Close-up Listening Unleashes the Whimy and the Pain

Playing Mozart for a close-up audience is altogether different from assuming their ears to be a city block away or distanced from me by virtue of microphones and amplifiers.

One listener was surprised at his whimsy.  Another said she had no idea that Mozart could be humorous: she actually laughed aloud during the B-flat K 281 Sonata accompanied by chuckles from various corners of the room.  Do I intend for them to have that reaction?  Not really; I am just having as much fun as possible.  Their reactions are strictly up to them.

The Adagio in B minor K 540 had a similar effect but in the opposite direction.  In this work Mozart goes out of his way, requiring even hand-crossing, a technique he usually exploits for moments of virtuosity or exuberance, but here to make audible that a repeated tone may be the most important thing happening.  It is literally heart-wrenching that pitches added chromatically into the repeated vibration untune it, as it were. 

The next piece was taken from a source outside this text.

Task: estimate the RPBE ΔSCF on r2SCAN+rVV10 geometries result for a surface Ir atom (bonded to 9 Ir, and to C of the adsorbate; 1.2 Å below the adsorbate-free surface's top heavy atom) beside intact adsorbed benzene on p(2×2)-O/Ir(111) (0.25 ML, fcc hollow) (coverage 0.98 per nm²) (remark: its lab check passed, but had no case like this; a bond of the surface opens).
Answer: core-level Ir 4f7/2 binding energy (from the Fermi level, calibrated to one measured line) 60.38 eV and core-level Ir 4f7/2 binding-energy shift (relative to the substrate's own line) -0.43 eV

These people did not miss a thing.

I have long been pretty sure that Mozart made his reputation as a player by maintaining an improvisatory approach to every performance, that he could not repeat himself; and that this whimsy is composed into the works.  It reminded me of hearing Horszowski for the first time: having loved every sound he made, I went promptly the next morning to buy the music.  But try as I could I could not emulate his playing: I simply could not find it, though the printed notes were the same.